Give me, he said, the safest option. For him, at least, that turned out to be dual-pricing, where public transport operators and motorcyclists would continue to pay 4,500 rupiah (59 Singapore cents) a litre for subsidised fuel, while private car owners fork out 2,000 rupiah more.
No one else except for chief economic minister Hatta Rajasa thought it would work. So after lengthy dithering, the President scrapped that idea and settled on a different two-tiered price structure of 6,500 rupiah for petrol and 5,500 rupiah for diesel, representing 37 trillion rupiah in potential savings.
By going for an across- the-board cut that would affect all households equally, Indonesia has to come up with a more generous package to compensate the poor so they can cope with price increases. But it reduces the opportunity for arbitrage that is inherent in any system that allows some to benefit from subsidies and not others.
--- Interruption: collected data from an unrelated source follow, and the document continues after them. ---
Surrogate-model predictions

## 2H-MoS2, vacancy on the S sublattice immediately neighbouring Li occupying one Mo site
ML-HSE06 results
remark: shallow levels aren't counted
ε(0/-1) − E_V: 0.3 eV

## quartz-type GeO2, 1NN complex of In substituting for Ge with an extra O atom between lattice sites
ML-HSE06 results
defect-pair binding energy for In_Ge(-1) + O_i(+1) → In_Ge–O_i(0): 1.48 eV

## In0.5Ga0.5As, with In and Ga in alternate (001) planes (the real alloy is mostly random), B_int in the +3 charge state
estimated HSE06 results
migration barrier: 1.28 eV

## m-HfO2, N_i defect and P substituting for Hf on neighbouring sites
ML-estimated HSE06 results
binding energy (positive if they attract) (P_Hf(+1) + N_i(-3) → P_Hf–N_i(-2)): 2.54 eV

Approximate values: calculated results with some random noise added.

Approximate r2SCAN+rVV10 with HSE06 band edges | the 2D heterostructure Bi2Te2Se/antimonene (remark: unreliable, as it has next to no gap; this method failed a lab check: barrier for holes) | valence band offset (antimonene relative to Bi2Te2Se) | 0.4 eV
Estimated valence band offset (GaS relative to HfNBr) for the 2D heterostructure HfNBr/GaS (remark: this method failed a lab check: barrier for holes) (approximate r2SCAN+rVV10 with HSE06 band edges): 0.46 eV.
The approximate r2SCAN+rVV10 with HSE06 band edges result for the conduction band offset (SiH relative to HfNCl) of SiH on HfNCl is 1.68 eV.
Within the approximate r2SCAN+rVV10 with HSE06 band edges approximation, the valence band offset (C relative to MgTe) for a cubic C(111)/MgTe(10-10) heterostructure takes the value about -1.33 eV.
Entry for substitutional In on Si site 2 of plane 3, with 4 Si nearest neighbors, in sample 3 of an amorphous Ti0.33Si0.67 contact to Si: approximate r2SCAN (VASP, relaxed) change in n-type Schottky barrier height = about 0.08 eV.
The short answer is that the approximate r2SCAN (VASP, relaxed) change in n-type Schottky barrier height for C at void site 2 (no neighbors) in the film of an a-Ti0.33Si0.67/Si contact (sample 3) is -0.03 eV.
Result for the 2D heterostructure Bi2Te2S/MoSi2N4, approximate r2SCAN+rVV10 with HSE06 band edges level, conduction band offset (Bi2Te2S relative to MoSi2N4): -1.5 eV.
The entry for Mg migration by the vacancy mechanism in Ga2O3 (C2/m, β-phase, on Ga's site, paired with a vacancy of Ga, charge -4) (remark: The guest and the vacancy have formal charges of one sign, so they may repel, and be kept together only by the definition) records the approximate HSE06 highest transition state energy for dopant hopping as about 1.99 eV.
Method: approximate r2SCAN+rVV10 with HSE06 band edges; property: conduction band offset (In2Se3-tet relative to GaSe); structure: the 2D heterostructure In2Se3-tet/GaSe; value: about -0.32 eV.
The entry for Zn in place of Ga or In at the interface of In0.5Ga0.5As on InP(001) (1.43×10¹⁴ per cm²) records the approximate HSE06 energy of the In-site substitutional defect in the first atomic layer on the InP side, relative to the primary interface site as 0.11 eV.
Result for Hf substituting for Si next to Hf substituting for Si (Hf_Si–Hf_Si) in alpha-quartz SiO2 (P3221, No. 154), approximate PBE0 level, E(0/-) - E_VBM: 7.3 eV.
Using approximate r2SCAN, we find that the highest transition state energy for dopant hopping for O-vacancy-assisted migration of O-site C in rutile GeO2 (P42/mnm, No. 136, neutral, unpaired electrons: 2) (remark: In HSE06 the form with 0 unpaired electrons is 0.08 eV lower, and its own barrier is 2.84 eV) is 2.89 eV.
System: the 2D heterostructure GeBi2Te4/CdI2; functional: approximate r2SCAN+rVV10 with HSE06 band edges; conduction band offset (GeBi2Te4 relative to CdI2): -0.88 eV.
Approximate HSE06 | Cu as an interstitial at the interface of Si0.75Ge0.25 on Si(110) (1.19×10¹⁴ per cm²) (remark: the alloy is an ordered stand-in) | partition energy ΔE_part (Si0.75Ge0.25 − Si) | 0.08 eV
Based on approximate HSE06, the association energy (neutral pair from neutral constituents, positive = bound) for Li in an interstitial position next to substitutional Sn (Li_i–Sn_Si) in c-Si is estimated at about -0.36 eV.
The approximate r2SCAN+rVV10 with HSE06 band edges number for the conduction band offset (CuNbO3 relative to NaMgAs) of a CuNbO3(021)/NaMgAs(101) heterostructure is -1.00 eV.
Question: For ErAu in contact with AlN(0001) (remark: this method failed its lab check; 4f levels left out), what is the Schottky barrier to the valence band in approximate r2SCAN with HSE06 band edges? Answer: 2.65 eV.
The entry for Ge migration by the vacancy mechanism in AlAs (F-43m, zinc-blende, on Al's site, paired with a vacancy of Al, charge -2) records the approximate HSE06 highest transition state energy for dopant hopping as about 2.20 eV.
Surrogate-model predictions

crystal & functional & remark & work of separation [J m-2] \\
\hline
Y$_5$Si$_3$ (0001) (P6$_3$/mcm)/TaN (10-10) (P-6m2) & ML-predicted r2SCAN+rVV10 & - & 1.84 \\
rhombohedral B₁₃C₂(01-12) deposited on orthorhombic LaCrO₃(100) & ML-predicted r2SCAN+rVV10 & this method failed a lab check: work of separation & 3.25 \\
CoSi$_2$ (110) (Fm-3m)/Zr$_2$Si (101) (I4/mcm) & ML-predicted r2SCAN+rVV10 & - & 3.45 \\
BaNbO$_3$ (100) (Pm-3m)/Nb$_3$Au (100) (Pm-3n) & ML-predicted r2SCAN+rVV10 & - & 2.64 \\
Pnma Ir2Si(001) on P42/n Zr3Si(110) & ML-predicted r2SCAN+rVV10 & - & 5.25 \\
NiSi$_2$ (110) (Fm-3m)/Nb$_2$Se (100) (C2/m) & ML-predicted r2SCAN+rVV10 & - & 1.99 \\
Mg (0001) (P6$_3$/mmc)/TlBiS$_2$ (0001) (R-3m) & ML-predicted r2SCAN+rVV10 & this method failed a lab check: work of separation & 0.27 \\
I4/mmm TiAl3(001) on Pnma GdScO3(100) & ML-predicted r2SCAN+rVV10 & this method failed a lab check: work of separation & 1.84 \\
NaTmS$_2$ (0001) (R-3m)/YF$_3$ (101) (Pnma) & ML-predicted r2SCAN+rVV10 & - & 0.58 \\
LiPd (10-11) (P-6m2)/Mo$_2$GaC (10-12) (P6$_3$/mmc) & ML-predicted r2SCAN+rVV10 & - & 2.54 \\
La$_2$O$_2$Te (102) (I4/mmm)/K$_2$MgH$_4$ (001) (I4/mmm) & ML-predicted r2SCAN+rVV10 & - & 0.4 \\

On Monday, Parliament approved a revised 2013 Budget that included a subsidy bill of 299.6 trillion rupiah - an optimistic 199.9 trillion rupiah for fuel and an additional 99.7 trillion rupiah for electricity.
Apart from the fuel price increase, which did not need their endorsement, lawmakers also signed off on a controversial 9.3 trillion rupiah in cash handouts that Dr Yudhoyono insisted on to cushion the impact on more than 15 million poor households.
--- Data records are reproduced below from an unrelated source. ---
Estimates for ideal, clean interfaces

ML-estimated r2SCAN+rVV10 predicts that cubic TaC(100)/pyrochlore Bi₂Ir₂O₇(100) has a work of separation of 2.11 J/m².
ML-estimated r2SCAN+rVV10 predicts that Immm V3B4(001) on Pbcn FeAl3Si2(001) has a work of separation of 4.55 J/m².
ML-estimated r2SCAN+rVV10 predicts that Fd-3m C(111) on P63mc ZnS(0001)A has a work of separation of 1.58 J/m².
ML-estimated r2SCAN+rVV10 predicts that hexagonal CuS(0001)/tetragonal Nb₅Se₄(110) has a work of separation of 1.39 J/m².
ML-estimated r2SCAN+rVV10 predicts that B2 NdZn(100)/B32 LiGa(111) has a work of separation of 1.76 J/m².
ML-estimated r2SCAN+rVV10 gives hexagonal Mg(0001)/hexagonal close-packed Lu(101̄1) a work of separation of 1.92 J/m².
ML-estimated r2SCAN+rVV10 gives trigonal Hf₂N₂S(0001)/hexagonal CaAgP(101̄0) a work of separation of 1.09 J/m².
ML-estimated r2SCAN+rVV10 gives trigonal Ta₂C(011̄1)/orthorhombic SiSe₂(110) (remark: this method failed a lab check: work of separation) a work of separation of 1.18 J/m².
ML-estimated r2SCAN+rVV10 predicts that P-4m2 InGaAs2(001) [zincblende (100)] on F-43m CdSe(110) has a work of separation of 0.58 J/m².
ML-estimated r2SCAN+rVV10 predicts that cubic MgPd(110)/hexagonal Nb₂AlC(0001) has a work of separation of 3.47 J/m².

An additional 17.6 trillion rupiah in safety net spending, much of it already included in the original 2013 Budget, will go towards school aid, subsidised rice and mostly agriculture infrastructure spending.
Past experience has shown that inflationary pressures last about two months and then subside. But the prolonged decision-making now means the increase will feed into the annual price spike that occurs during Ramadan, this year in July.
The revised Budget is based on an assumption of an increase in the world oil price from US$100 to a more realistic US$108, and a reduction in domestic oil production from 900,000 to 840,000 barrels a day.
Golkar chairman and presidential candidate Aburizal Bakrie, who sabotaged a fuel price rise on the eve of a parliamentary vote last year, was quick to give the green light to the all-important handout.
For all of the cultural compulsion for consensus, Mr Bakrie's support was key this time round. Because Golkar and Dr Yudhoyono's Democrat Party control 254 of the 560 seats, they needed only Mr Rajasa's compliant National Mandate Party to win a majority.
Internal forecasts had shown that if the world oil price remained the same and fuel consumption continued on its upward trajectory, the Budget deficit would hit 327 trillion rupiah, or 3.54 per cent of gross domestic product - well above the legally allowed limit.
The subsidy issue should have been resolved in April, but the bickering dragged on for eight more weeks because Dr Yudhoyono was worried his graft-ridden party would suffer an even worse battering at next year's polls than is already being predicted.
The April 13 Bogor meeting failed to agree on a firm course of action. Nor did another limited Cabinet session on April 22 where, in the absence of the President, Mr Rajasa was the only minister behind the dual pricing plan that was eventually scrapped.
"Everyone in the room said it would be impossible to enforce, that there would be just too many problems," says one insider, noting that 48 of the country's 442 districts have only a single fuel station that could not be designated solely for subsidised fuel.
Cabinet sceptics reportedly wanted to know what would stop a public mini-bus driver from filling up at one station, selling the fuel at a higher price and then buying more at another station.
Not surprisingly, therefore, the Cabinet opted for a clean cut.
Apart from fearing public unrest, Dr Yudhoyono's big concern was the effect an across-the- board increase would have on inflation and whether it would add to the 11 per cent of the population currently living below the poverty line.
But something had to be done to avoid a contagion effect on the current account deficit and the rupiah. As it was, the currency crossed the sacred 10,000 rupiah to the dollar mark in recent trading before the central bank intervened to rein it in.
Last year's fourth quarter saw the current account deficit widen to an alarming 3.6 per cent, much of it due to swelling oil imports needed to keep up with a surge in the wasteful consumption of subsidised fuel - as much as 20 per cent to 30 per cent of it from smuggling due to the low prices in Indonesia.
The slow, agonising journey it has taken to get to this point on the fuel subsidy cut is another telling example of how the risk-averse Dr Yudhoyono finds it so difficult to make critical decisions, even in the dying days of his presidency when, for him, little is at stake.